Using the book review about women in India's call center industry, answer the following:
(a) In which issue of "Intersections: Gender and Sexuality in Asia and the Pacific" does it appear?
(b) What does the review call the strength of the book?
(c) How many chapters does the book have, and how many of them are based on findings?

**QUOTED PASSAGE**
>>>>

Intersections: Gender and Sexuality in Asia and the Pacific
Issue 30, November 2012
Reena Patel

Working the Night Shift:
Women in India's Call Center Industry


Hyderabad: Orient Blackswan, 2011
ISBN: 97812504265 5 (pbk); xii + 191 pp.


reviewed by Shelly Tara

     
  1. With the expansion of the service sector in India, globalisation has provided young middle-class women with opportunities for paid employment. Women's entry in the world of work has increased their visibility in the public domain by overcoming restrictions previously imposed on women's mobility and opened up new spaces for them where they can renegotiate their identities. Reena Patel's ethnographic study, Working The Night Shift: Women in India's Call Center Industry which focuses on the call centre industry in India provides a rich narrative about the impact of the global call centre industry on the lives of middle-class women and how they struggle with societal gendered expectations that accompany their night shift employment.
     
  2. The conceptualisation of spatio-temporal transformation in the literature on globalisation sees globalisation as a process by which different places and peoples are linked across different scales—local, regional, national and global. However, the major theme of Patel's book, around which the narratives are woven, is the spatial-temporal transformation relating to the mobility of women in the urban location in India. The exploration of night as a space and time is the strength of the book as this nocturnal space and time has been restricted for women and considered a man's domain. The book locates and analyses the negotiations of those women who enter this time and space to work in the call centres in India. By successfully capturing the nuances of the call centre industry, Patel has provided a detailed analysis of the industry at the outset, which offers the background and context of the book. The chapters of the book carefully deal with negotiations done at different levels by women as they enter this new time and space to work.
     
  3. The book is divided into eight chapters of which six are based on findings. Each chapter highlights different areas in the lives of women working in call centres. The call centre as a workplace, the mobility of women at night, the travelling experiences of women, the financial independence, the complexities at home due to night shifts are the themes of the chapters that reflect the findings of the ethnographic study. Broadly other issues covered in the book also include the question of morality triggered by the night shift requirements of call centres, anxieties at the time of marriage, work life balance and economic mobility.

<<<<

**INPUT DATA**
>>>>

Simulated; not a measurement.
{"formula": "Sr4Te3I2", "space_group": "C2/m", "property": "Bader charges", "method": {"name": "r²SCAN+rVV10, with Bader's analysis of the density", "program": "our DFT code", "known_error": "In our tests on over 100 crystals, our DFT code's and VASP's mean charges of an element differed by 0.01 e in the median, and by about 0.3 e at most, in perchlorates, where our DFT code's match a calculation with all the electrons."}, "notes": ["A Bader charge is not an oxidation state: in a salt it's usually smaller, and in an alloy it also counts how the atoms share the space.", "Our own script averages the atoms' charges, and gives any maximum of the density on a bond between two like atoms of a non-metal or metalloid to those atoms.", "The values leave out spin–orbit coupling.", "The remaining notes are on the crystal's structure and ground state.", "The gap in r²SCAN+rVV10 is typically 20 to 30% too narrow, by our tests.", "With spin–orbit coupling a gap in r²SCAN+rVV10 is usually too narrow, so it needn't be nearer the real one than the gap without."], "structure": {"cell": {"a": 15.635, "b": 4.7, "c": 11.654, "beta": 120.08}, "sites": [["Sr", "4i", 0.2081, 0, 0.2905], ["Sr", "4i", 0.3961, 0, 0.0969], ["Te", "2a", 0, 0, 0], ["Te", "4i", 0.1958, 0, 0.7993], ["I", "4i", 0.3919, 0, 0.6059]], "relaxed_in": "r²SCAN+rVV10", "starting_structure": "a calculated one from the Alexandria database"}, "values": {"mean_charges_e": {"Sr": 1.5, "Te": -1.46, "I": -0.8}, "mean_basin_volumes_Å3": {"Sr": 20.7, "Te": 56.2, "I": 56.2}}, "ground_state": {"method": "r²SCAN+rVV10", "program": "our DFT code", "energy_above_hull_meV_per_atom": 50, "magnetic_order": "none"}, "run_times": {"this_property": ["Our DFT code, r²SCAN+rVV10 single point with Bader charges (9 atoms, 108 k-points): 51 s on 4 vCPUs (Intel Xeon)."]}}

<<<<

**YOUR SOLUTION**
(a) Issue 30, November 2012
(b) The exploration of night as a space and time
(c) Eight chapters, six of which are based on findings